Formation gas lines 207, 208, 209, 210 show the formation gases typically measured during drilling. It is clear that some variation of gases may occur at different depths. For example formation gas line 208 (representing ethane), 209 (representing propane), 210 (representing iso butane) appear in much higher concentration at lower depths. However formation gas line 207 (representing methane) shows relatively consistent concentration at various depths. Despite some variation in concentration of formation gas values, inference of changes in return drilling fluid flow can still be achieved by compensating for the changes in formation gas concentration, as discussed below.
Variations
In another embodiment, the introduction of tracer gas may not be at an exact constant rate. However, by measuring temperature, pressure, velocity, and volume of gas introduced over time, and logging this information, it may allow calculation of the mass of tracer gas introduced during particular time periods. This information may allow adjustments or compensation to the tracer gas concentration values measured at the gas analysis equipment when determining whether there is an increase or decrease fluid flow of the drilling fluid.
Similarly if the dissolved formation gases in the return drilling fluid per volume (or mass) of drilling fluid varies over time, it may be possible to log information regarding such variation, and to use this information to adjust or compensate the measured values to provide a more accurate determination of variations in fluid flow of the drilling fluid.
In another variation of the method of detecting changes in drilling fluid flow, changes to the flow rate of the return drilling fluid may be inferred by measuring changes in the time delay from injection of a tracer gas into the return drilling fluid, and detection of the injected tracer gas in the return drilling fluid downstream of the point of injection.

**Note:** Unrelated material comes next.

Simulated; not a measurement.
{"material": "amorphous Ge₂₆Se₅₆S₁₈", "family": "selector and phase-change alloys", "design": {"base": "Se", "second": "S", "second_percent": 18, "third": "Ge", "third_percent": 26, "fourth": null, "fourth_percent": 0}, "nominal_atomic_percent": {"Ge": 26.0, "S": 18.0, "Se": 56.0}, "method": "One cell of this glass, which learned potentials quenched from the melt and DFT then relaxed. One cell's values scatter about the glass's. The melts were cooled under a load, which was chosen to bring six trial glasses near their measured densities. So fast a quench leaves more disorder than a real glass has, and the composition may really crystallise or unmix. VASP then calculated the cells in r²SCAN+rVV10 at one k-point, without spin. A cell counts as relaxed if no force is over 0.15 eV/Å. A learned potential proposes how the ions follow a strain or a field, and directions in which it slides are pinned. That can leave one cell's modulus a fifth too high. The moduli are Voigt's averages, an upper bound. Neighbours are counted within 0.4 Å of the sum of their covalent radii but not across four-membered rings, and their means are over the atoms. The mean bond length averages each kind of bond's median. The formation energy is from the elements' crystals and molecules, whose runs had their own cutoff and k-meshes, with no correction. The electrons' responses are plain r²SCAN's. The spectrum is of independent electrons on a finer mesh, with the empty bands raised by HSE06's shift. Tauc's line is fitted where α is 100,000 to 400,000 per cm. The index is at 1550 nm, from that spectrum alone. The index leaves out the defects' absorption, below the Tauc gap or under 0.25 eV in r²SCAN. A nearly gapless cell's index can be a fifth from the others'.", "check_against_measurements": {"summary": "Against measurements on chalcogenide films and glasses, this method's mean error, and its root-mean-square error in a change, were: density 3% low and 4% (32 cases, and 1 with no value); Young's modulus 14% low and 20% (32 cases); index 7% high and 11% (18 cases); dielectric constant κ 4% high and 24% (8 cases, and 2 with no value); Tauc gap 22% low and 29% (27 cases). Over amorphous materials of all sorts, they were 1% high and 2% for 50 bond lengths, and 1% high and 13% for 53 coordination numbers. Between like materials the Tauc gap did no better than predicting no change. There were too few cases to judge dielectric constant κ. No formation energy or thermal conductivity was compared.", "properties": {"density": {"bar": "met", "least_change_taken_as_resolved": "10%"}, "Young's modulus": {"bar": "missed, with an error in a change of 20%, against a bar of 13% and 44% for predicting no change", "least_change_taken_as_resolved": "22%"}, "refractive index": {"bar": "missed, with an error in a change of 11%, against a bar of 3.5% and 22% for predicting no change", "least_change_taken_as_resolved": "13%"}, "mean bond length": {"bar": "missed, with an error in a change of 2.7% among films, against a bar of 2% and 22% for predicting no change", "least_change_taken_as_resolved": "4%"}, "mean coordination number": {"bar": "missed, with an error in a change of 13% (15% among films), against a bar of 10% and 69% for predicting no change", "least_change_taken_as_resolved": "17%"}}, "failed": {"Tauc gap, between like materials": "an error in a change of 29%, against a bar of 9% and 24% for predicting no change"}}, "atoms_in_the_cell": {"Ge": 26, "S": 18, "Se": 56}, "density_g_per_cm3": 3.866, "youngs_modulus_gpa": 12.81, "mean_coordination": 2.52, "mean_bond_length_angstrom": 2.338, "formation_energy_ev_per_atom": -0.167, "bulk_modulus_gpa": 11.729, "shear_modulus_gpa": 4.86, "failures": [], "structure_from_the_learned_potential": {"cubic_cell_side_angstrom": 14.4, "positions_angstrom": {"Ge": [[0.423, 12.19, 2.827], [5.129, 12.59, 9.978], [5.288, 11.635, 4.081], [13.656, 2.613, 7.4], [13.274, 7.026, 10.388], [6.975, 5.942, 8.655], [12.655, 13.138, 10.61], [4.316, 6.759, 12.829], [8.518, 10.992, 2.687], [2.357, 9.431, 3.774], [3.443, 14.11, 3.62], [4.36, 0.878, 10.978], [1.901, 1.666, 13.417], [11.895, 7.644, 7.308], [3.514, 2.737, 2.105], [11.615, 12.291, 2.926], [11.703, 0.392, 7.674], [4.353, 6.248, 7.234], [6.938, 8.415, 0.525], [7.998, 6.465, 12.038], [12.564, 5.268, 4.892], [10.408, 2.902, 0.272], [13.27, 9.769, 9.568], [0.999, 7.033, 13.22], [10.288, 14.129, 12.888], [7.748, 0.066, 11.301]], "S": [[9.767, 1.028, 11.144], [0.273, 8.127, 9.026], [13.174, 12.037, 1.337], [11.527, 12.322, 12.353], [0.864, 3.685, 8.515], [2.93, 4.985, 5.996], [9.667, 12.765, 1.987], [12.393, 8.819, 11.418], [11.785, 9.805, 7.879], [4.493, 10.467, 9.865], [1.95, 10.785, 2.065], [2.669, 5.801, 14.034], [4.882, 5.262, 9.173], [13.9, 0.399, 7.176], [4.102, 1.824, 4.041], [6.385, 1.817, 11.114], [10.5, 5.112, 5.765], [11.181, 13.056, 8.94]], "Se": [[4.847, 8.774, 13.928], [0.69, 14.118, 12.822], [11.721, 2.528, 8.762], [9.952, 9.141, 2.676], [7.259, 6.865, 2.356], [6.07, 5.199, 12.615], [8.815, 3.344, 3.559], [1.268, 3.495, 2.279], [11.022, 3.252, 2.631], [0.42, 3.234, 0.085], [11.653, 6.013, 9.032], [10.067, 0.324, 5.954], [8.864, 8.042, 13.559], [14.338, 5.47, 11.761], [12.421, 5.534, 2.501], [13.719, 7.075, 5.847], [4.009, 14.35, 8.821], [7.544, 11.51, 4.815], [5.042, 9.793, 7.789], [6.552, 6.586, 6.408], [4.718, 9.326, 3.991], [12.421, 13.949, 4.304], [4.926, 12.968, 2.149], [11.48, 10.228, 4.147], [3.814, 1.158, 0.341], [13.992, 7.724, 2.472], [13.755, 8.192, 0.139], [11.599, 0.862, 0.088], [1.864, 7.214, 2.922], [7.479, 12.716, 9.707], [2.592, 3.201, 7.23], [5.127, 4.264, 1.352], [13.549, 3.143, 5.088], [7.445, 2.972, 6.887], [8.537, 4.189, 8.644], [5.139, 6.096, 2.89], [7.962, 1.67, 2.176], [14.032, 11.83, 5.054], [3.858, 12.82, 5.566], [3.243, 8.374, 7.359], [8.059, 2.83, 0.135], [0.072, 11.727, 10.002], [1.968, 8.871, 12.091], [3.291, 7.4, 10.793], [7.739, 7.702, 10.022], [9.982, 7.254, 5.938], [6.95, 10.748, 0.977], [4.483, 13.221, 12.193], [1.219, 0.019, 2.889], [13.73, 0.795, 11.135], [9.439, 4.541, 11.756], [8.083, 13.473, 13.437], [11.171, 4.716, 13.342], [8.115, 0.819, 7.353], [2.837, 2.635, 11.449], [1.167, 9.978, 5.712]]}}, "structure_relaxed_by_dft": {"cubic_cell_side_angstrom": 14.355, "positions_angstrom": {"Ge": [[0.403, 12.172, 2.853], [5.046, 12.551, 9.902], [5.29, 11.606, 4.071], [13.629, 2.636, 7.408], [13.276, 7.007, 10.34], [6.986, 5.941, 8.646], [12.664, 13.113, 10.563], [4.277, 6.705, 12.789], [8.473, 10.946, 2.652], [2.338, 9.433, 3.815], [3.432, 14.086, 3.637], [4.31, 0.911, 10.927], [1.885, 1.672, 13.423], [11.879, 7.629, 7.235], [3.504, 2.758, 2.143], [11.563, 12.274, 2.873], [11.693, 0.391, 7.615], [4.36, 6.175, 7.203], [6.904, 8.362, 0.55], [7.963, 6.434, 12.006], [12.525, 5.209, 4.858], [10.346, 2.85, 0.241], [13.272, 9.751, 9.498], [0.99, 6.989, 13.185], [10.248, 14.06, 12.804], [7.696, 0.08, 11.204]], "S": [[9.732, 1.021, 11.06], [0.326, 8.101, 8.962], [13.155, 12.024, 1.301], [11.542, 12.272, 12.31], [0.887, 3.717, 8.516], [2.949, 4.905, 5.961], [9.616, 12.72, 1.902], [12.385, 8.812, 11.352], [11.809, 9.801, 7.779], [4.4, 10.423, 9.791], [1.941, 10.771, 2.09], [2.643, 5.745, 14.028], [4.895, 5.2, 9.152], [13.913, 0.417, 7.174], [4.072, 1.849, 4.097], [6.35, 1.854, 11.032], [10.47, 5.054, 5.783], [11.159, 13.034, 8.921]], "Se": [[4.785, 8.692, 13.953], [0.659, 14.082, 12.831], [11.664, 2.518, 8.728], [9.923, 9.113, 2.603], [7.24, 6.903, 2.449], [6.049, 5.156, 12.592], [8.767, 3.345, 3.584], [1.257, 3.52, 2.29], [10.989, 3.177, 2.641], [0.368, 3.203, 0.123], [11.655, 6.001, 8.969], [10.025, 0.293, 5.92], [8.839, 7.994, 13.54], [14.266, 5.419, 11.723], [12.285, 5.374, 2.452], [13.69, 7.046, 5.753], [3.936, 14.345, 8.765], [7.552, 11.494, 4.796], [5.047, 9.715, 7.755], [6.56, 6.558, 6.39], [4.709, 9.303, 3.994], [12.335, 13.974, 4.225], [4.933, 12.975, 2.151], [11.499, 10.19, 4.071], [3.804, 1.179, 0.379], [13.94, 7.684, 2.481], [13.822, 8.266, 0.174], [11.555, 0.818, 0.075], [1.837, 7.212, 2.983], [7.398, 12.653, 9.627], [2.609, 3.165, 7.262], [5.126, 4.281, 1.405], [13.581, 3.121, 5.087], [7.411, 2.974, 6.936], [8.58, 4.217, 8.634], [5.111, 6.124, 2.927], [7.931, 1.659, 2.224], [13.93, 11.822, 5.068], [3.845, 12.766, 5.566], [3.247, 8.298, 7.267], [7.994, 2.778, 0.155], [0.123, 11.711, 9.932], [1.957, 8.821, 12.031], [3.298, 7.353, 10.732], [7.692, 7.717, 10.022], [9.947, 7.2, 5.9], [6.884, 10.704, 0.949], [4.459, 13.201, 12.138], [1.197, 0.047, 2.94], [13.735, 0.823, 11.085], [9.419, 4.516, 11.67], [8.028, 13.399, 13.32], [11.11, 4.689, 13.314], [8.115, 0.815, 7.372], [2.799, 2.673, 11.459], [1.14, 9.982, 5.745]]}}, "run_times": ["melt and quench on a learned NEP in LAMMPS, and an anneal on PET-MAD-S 1.6, 6 runs (100 atoms): 923 to 1,326 s each on 4 vCPUs (AMD EPYC).", "r²SCAN+rVV10 relaxation in VASP, 6 runs (100 atoms): 472 to 1,342 s each on 16 vCPUs (AMD EPYC, Intel Xeon).", "r²SCAN response to a field in VASP, 4 runs (100 atoms): 1,798 to 3,362 s each on 16 vCPUs (AMD EPYC).", "r²SCAN+rVV10 force constants in VASP, 4 runs (100 atoms): 703 to 789 s each on 16 vCPUs (AMD EPYC, Intel Xeon).", "r²SCAN+rVV10 elastic constants in VASP, 6 runs (100 atoms): 1,099 to 2,367 s each on 16 vCPUs (AMD EPYC, Intel Xeon).", "HSE06 levels in VASP, 4 runs (100 atoms): 180 to 263 s each on 16 vCPUs (AMD EPYC).", "r²SCAN optical spectrum in VASP, 4 runs (100 atoms): 583 to 1,113 s each on 16 vCPUs (AMD EPYC, Intel Xeon)."]}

After receiving the return drilling fluid at the wellhead 13 of the wellbore 7, the tracer gas injector 15 injects tracer gas for a first discrete time period into the return drilling fluid. The return drilling fluid then flows through flow line 17. At a location downstream of the gas injector 15, the tracer gas injected during the first discrete time period is detected. This may be achieved, for example by a combination of the gas extractor 21 located at or near the location, and the gas analysis equipment 23. A first time delay between injection of the tracer gas at the first discrete time period and detection of the tracer gas from the first discrete time period at the location is measured, which may be done with the assistance of the monitoring or control system 25.
After injection of the tracer gas for the first discrete time period, the gas injector 15 injects tracer gas for a second discrete time period into the return drilling fluid. Subsequently, the tracer gas from the second discrete time period is detected. A second time delay between injection of the tracer gas at the second discrete time period and detection of the tracer gas from the second discrete time period at the location is measured.

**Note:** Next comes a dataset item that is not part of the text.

[1.606, 0.931, 12.557], [-1.614, 3.677, 13.751], [0.78, 5.054, 13.753], [-0.25, 1.42, 13.886], [-5.276, 4.601, 13.888], [-2.976, 5.932, 13.907], [2.052, 2.747, 13.91], [3.971, 2.296, 15.158], [2.639, 4.604, 15.191], [-1.074, 5.512, 15.191], [-3.47, 4.121, 15.211], [0.237, 3.224, 15.211], [1.57, 0.909, 15.25], [-1.078, 5.515, 17.539], [-2.407, 7.818, 17.52], [2.639, 4.598, 17.538], [-3.471, 4.129, 17.55], [-4.803, 6.435, 17.565], [0.245, 3.22, 17.549], [-0.552, 7.355, 18.924], [-0.286, 1.374, 18.933], [-1.612, 3.676, 18.913], [-2.939, 5.977, 18.927], [2.111, 2.756, 18.914], [0.78, 5.055, 18.93], [-1.08, 5.51, 20.301], [3.963, 2.298, 20.299], [2.639, 4.597, 20.305], [-3.468, 4.133, 20.299], [1.576, 0.92, 20.299], [0.25, 3.213, 20.305]]}}, {"contact_face": "(001)", "contact_strains_percent": [4.0, 2.9], "area_angstrom2": 61.6, "formula": "Fe25Ga63N63Si46", "electron_barrier_eV": -0.92, "hole_barrier_eV": 4.07, "interface_energy_J_per_m2": 1.11, "rough_electron_barrier_at_the_opposite_face_eV": 0.98, "k_mesh": [6, 2, 1], "largest_force_eV_per_angstrom": 0.07, "relaxation_settled": true, "thickest_mixed_layer_angstrom": 0.0, "contact_atoms": 71, "contact_atoms_over_3.6_angstrom_from_the_semiconductors": 48, "structure_from_the_learned_potential": {"lattice_angstrom": [[4.783, 2.761, 0.0], [-7.971, 8.284, 0.0], [2.676, -1.479, 38.461]], "species": ["Si", "Si", "Si", "Si", "Si", "Si", "Si", "Si", "Fe", "Fe", "Fe", "Fe", "Fe", "Fe", "Fe", "Fe", "Si", "Si", "Si", "Si", "Si", "Si", "Si", "Fe", "Ga", "Ga", "Ga", "Ga", "Ga", "Ga", "Ga", "N", "N", "N", "N", "N", "N", "N", "Ga", "Ga", "Ga", "Ga", "Ga", "Ga", "Ga", "N", "N", "N", "N", "N", "N", "N", "Ga", "Ga", "Ga", "Ga", "Ga", "Ga", "Ga", "N", "N", "N", "N", "N", "N", "N", "Ga", "Ga", "Ga", "Ga", "Ga", "Ga", "Ga", "N", "N", "N", "N", "N", "N", "N", "Ga", "Ga", "Ga", "Ga", "Ga", "Ga", "Ga", "N", "N", "N", "N", "N", "N", "N", "Ga", "Ga", "Ga", "Ga", "Ga", "Ga", "Ga", "N", "N", "N", "N", "N", "N", "N", "Ga", "Ga", "Ga", "Ga", "Ga", "Ga", "Ga", "N", "N", "N", "N", "N", "N", "N", "Ga", "Ga", "Ga", "Ga", "Ga", "Ga", "Ga", "N", "N", "N", "N", "N", "N", "N", "Ga", "Ga", "Ga", "Ga", "Ga", "Ga", "Ga", "N", "N", "N", "N", "N", "N", "N", "Si", "Si", "Si", "Si", "Si", "Si", "Si", "Fe", "Fe", "Fe", "Fe", "Fe", "Fe", "Fe", "Fe", "Si", "Si", "Si", "Si", "Si", "Si", "Si", "Si", "Si", "Si", "Si", "Si", "Si", "Si", "Si", "Si", "Fe", "Fe", "Fe", "Fe", "Fe", "Fe", "Fe", "Fe", "Si", "Si", "Si", "Si", "Si", "Si", "Si", "Si"], "cartesian_positions_angstrom": [[-1.582, 3.237, -15.972], [0.821, 4.607, -15.966], [-3.003, 5.742, -15.929], [-0.617, 7.086, -15.923], [2.186, 2.194, -15.94], [-0.194, 0.834, -15.936], [-4.355, 8.092, -15.898], [-2.017, 9.462, -15.815], [-3.464, 3.763, -14.736], [-1.077, 5.141, -14.742], [-4.856, 6.204, -14.672], [2.7, 4.098, -14.681], [-6.294, 8.668, -14.672], [-3.951, 10.008, -14.657], [0.28, 2.748, -14.56], [-2.486, 7.519, -14.493], [0.778, 4.707, -13.333], [-1.588, 3.211, -13.309], [-0.511, 7.116, -13.267], [-2.986, 5.624, -13.289], [-4.482, 8.111, -13.234], [-0.11, 0.651, -13.208], [2.166, 2.272, -13.187], [-3.391, 3.726, -12.14], [-4.756, 8.292, -10.814], [0.02, 0.088, -10.771], [1.675, 2.708, -10.766], [-1.598, 2.739, -10.692], [-3.205, 5.568, -10.65], [-0.051, 5.448, -10.621], [-1.572, 8.28, -10.514], [-3.164, 9.242, -10.13], [0.021, 3.614, -10.08], [-6.332, 9.179, -10.056], [-3.205, 3.681, -10.014], [3.192, 3.688, -10.042], [-4.782, 6.467, -10.046], [-1.612, 6.435, -10.016], [-6.366, 9.195, -8.111], [0.01, 3.646, -8.097], [3.187, 3.676, -8.093], [-3.197, 9.226, -8.113], [-4.778, 6.463, -8.065], [-1.599, 6.432, -8.034], [-3.196, 3.673, -8.044], [-1.6, 8.29, -7.484], [-0.005, 5.497, -7.47], [-1.596, 2.757, -7.467], [1.6, 2.748, -7.468], [-3.2, 5.517, -7.455], [0.005, 0.004, -7.474], [-4.769, 8.293, -7.468], [-4.779, 8.291, -5.501], [-3.193, 5.521, -5.485], [-1.598, 8.291, -5.502], [-1.591, 2.755, -5.498], [0.0, 5.511, -5.494], [0.005, 0.002, -5.508], [1.598, 2.756, -5.505], [-6.375, 9.202, -4.877], [-4.786, 6.446, -4.88], [-3.188, 9.207, -4.877], [-3.19, 3.677, -4.879], [-1.593, 6.444, -4.884], [3.19, 3.677, -4.878], [0.001, 3.675, -4.876], [-6.377, 9.204, -2.917], [-4.783, 6.443, -2.917], [-3.188, 9.204, -2.917], [-3.188, 3.682, -2.917], [-1.594, 6.443, -2.917], [3.188, 3.682, -2.917], [0.0, 3.682, -2.917], [-4.783, 8.284, -2.277], [-3.188, 5.522, -2.277], [-1.594, 8.284, -2.277], [-1.594, 2.761, -2.277], [0.0, 5.522, -2.277], [0.0, 0.0, -2.277], [1.594, 2.761, -2.277], [-4.783, 8.284, -0.32], [-3.188, 5.522, -0.32], [-1.594, 8.284, -0.32], [-1.594, 2.761, -0.32], [0.0, 5.522, -0.32], [0.0, 0.0, -0.32], [1.594, 2.761, -0.32], [-6.377, 9.204, 0.32], [-4.783, 6.443, 0.32], [-3.188, 9.204, 0.32], [-3.188, 3.682, 0.32], [-1.594, 6.443, 0.32], [3.188, 3.682, 0.32], [0.0, 3.682, 0.32], [-6.377, 9.204, 2.277], [-4.783, 6.443, 2.277], [-3.188, 9.204, 2.277], [-3.188, 3.682, 2.277], [-1.594, 6.443, 2.277], [3.188, 3.682, 2.277], [0.0, 3.682, 2.277], [-4.783, 8.284, 2.917], [-3.188, 5.522, 2.917], [-1.594, 8.284, 2.917], [-1.594, 2.761, 2.917], [0.0, 5.522, 2.917], [0.0, 0.0, 2.917], [1.594, 2.761, 2.917], [-4.784, 8.284, 4.853], [-3.191, 5.525, 4.853], [-1.59,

A change in the measured time delay between the first time delay and the second time delay is then determined. Using the change in the measured time delay, a change in the flow rate of the return drilling fluid can be inferred. The steps of determining the change in measured time delay and inferring a change in flow rate of the return drilling fluid may be performed by the monitoring or control system 25.

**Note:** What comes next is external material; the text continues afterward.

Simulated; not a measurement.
{"formula": "Sc4PdZn", "space_group": "P4/mmm", "property": "relaxed structure and formation energy", "method": {"name": "r²SCAN", "program": "dft", "known_error": "On alloys and other crystals with few anions or none in our tests, it missed measured formation enthalpies by 0.05 eV per atom and volumes by 1.5% on average. Its competing phases and elements may have used any of our builds. Put on one zero, their energies agreed within 0.13 meV per atom in nine of ten, but about one magnetic run in fifty ended in another state."}, "notes": ["A learned potential took the relaxation's first steps, and DFT finished it. No distortion of lower symmetry was looked for, except any that an order of spins or orbitals brings, so the crystal may be unstable against one.", "The hull is built from a list of measured and predicted phases of these elements, in the same method. Most of those were relaxed by a learned potential and then loosely by DFT, which in a few left the potential's cell as it was.", "In our tests the cohesive energies of 22 transition metals missed by 0.4 eV per atom on average, and a compound carries its elements' errors in proportion.", "The states at the Fermi level are averaged over about 0.1 eV.", "A label such as Sc1 counts that element's sites, in the structure's order.", "The formation energy is relative to hcp Sc (ferromagnetic in r²SCAN, unlike the real metal; the moments lower that metal by about 40 meV per Sc atom), fcc Pd (ferromagnetic in r²SCAN, unlike the real metal; the moments lower that metal by about 10 meV per Pd atom) and hcp Zn.", "Our list of phases has no other structure of this formula, so none was compared.", "r²SCAN can give a metal moments that are too large, or that the real one lacks, and can choose the wrong order."], "values": {"formation_energy_eV_per_atom": -0.425, "energy_above_hull_meV_per_atom": 54, "cohesive_energy_eV_per_atom": 4.04, "band_gap_eV": 0.0, "states_at_fermi_level_per_eV_per_atom": 0.65, "unenhanced_sommerfeld_coefficient_mJ_per_K2_per_mol_of_atoms": 1.54, "density_g_per_cm3": 4.75, "volume_Å3_per_atom": 20.47, "magnetic_order": "antiferromagnetic", "kind_of_order_is_decided_in_this_method": true, "net_moment_μB_per_formula_unit": 0.0, "dimensions_of_bonding": 3, "is_polar": false, "nearest_neighbours_Å": {"Sc–Pd": 2.85, "Sc–Zn": 2.9}, "neighbours": {"Sc1": "4 Zn at 2.90 Å and 9 Sc (4 at 3.26, 4 at 3.33 and 1 at 3.39 Å)", "Sc2": "4 Pd at 2.85 Å and 9 Sc (1 at 3.20, 4 at 3.26 and 4 at 3.33 Å)", "Pd": "8 Sc at 2.85 Å and 4 Pd at 3.33 Å", "Zn": "8 Sc at 2.90 Å and 4 Zn at 3.33 Å"}, "lowest_mixture_of_other_formulas": [{"formula": "Sc2Pd", "space_group": "Fd-3m", "share_of_atoms": 0.5, "formation_energy_eV_per_atom": -0.662, "structure_is_from": "the Materials Project"}, {"formula": "Sc2Zn", "space_group": "Pnma", "share_of_atoms": 0.5, "formation_energy_eV_per_atom": -0.295, "structure_is_from": "OQMD"}], "energy_above_that_mixture_meV_per_atom": 54}, "structure": {"cell": {"a": 3.327, "c": 11.094}, "sites": [["Sc", "2g", 0, 0, 0.3474], ["Sc", "2h", 0.5, 0.5, 0.1443], ["Pd", "1a", 0, 0, 0], ["Zn", "1d", 0.5, 0.5, 0.5]], "relaxed_in": "r²SCAN", "before_relaxation": {"source": "a calculated one from the Alexandria database", "space_group": "P4/mmm", "cell": {"a": 3.326, "c": 11.204}, "sites": [["Sc", "2g", 0, 0, 0.3476], ["Sc", "2h", 0.5, 0.5, 0.145], ["Pd", "1a", 0, 0, 0], ["Zn", "1d", 0.5, 0.5, 0.5]]}}, "run_times": {"relaxation_and_ground_state": ["The learned potential PET-MAD, first guess at the structure, which DFT may not use (6 atoms): 14 s on 4 vCPUs (Intel Xeon).", "r²SCAN single point, 16 runs: from 13 s (6 atoms, 392 k-points, light settings) to 84 s (6 atoms, 968 k-points, spin-polarised) on 4 vCPUs (Intel Xeon), summing to 10 min.", "r²SCAN single point, 5 runs (12 atoms, spin-polarised): from 16 s (484 k-points) to 48 s (216 k-points, light settings) on 16 vCPUs (Intel Xeon), summing to 3.0 min.", "r²SCAN relaxation, 3 runs (spin-polarised): from 16 s (6 atoms, 288 k-points, 6 steps) to 34 s (6 atoms, 968 k-points, 4 steps) on 16 vCPUs (Intel Xeon), summing to 79 s.", "r²SCAN single point, 2 runs (12 atoms, 196 k-points, spin-polarised, light settings): 2.3 to 2.6 min each on 4 vCPUs (Intel Xeon).", "r²SCAN single point, 2 runs (12 atoms, 196 k-points, spin-polarised, light settings): 30 to 31 s each on 16 vCPUs (Intel Xeon).", "r²SCAN single point with band energies (12 atoms, 484 k-points, bands at 100 k-points, spin-polarised): 31 s on 16 vCPUs (Intel Xeon).", "Together these used 2.6 vCPU-hours."]}}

In a further embodiment of the above described variation, the gas injector 15 injects the tracer gas in pulses into the return drilling fluid to allow detection and monitoring of variations in flow rates.
It will be understood that the invention disclosed and defined in this specification extends to all alternative combinations of two or more of the individual features mentioned or evident from the text or drawings. All of these different combinations constitute various alternative aspects of the invention.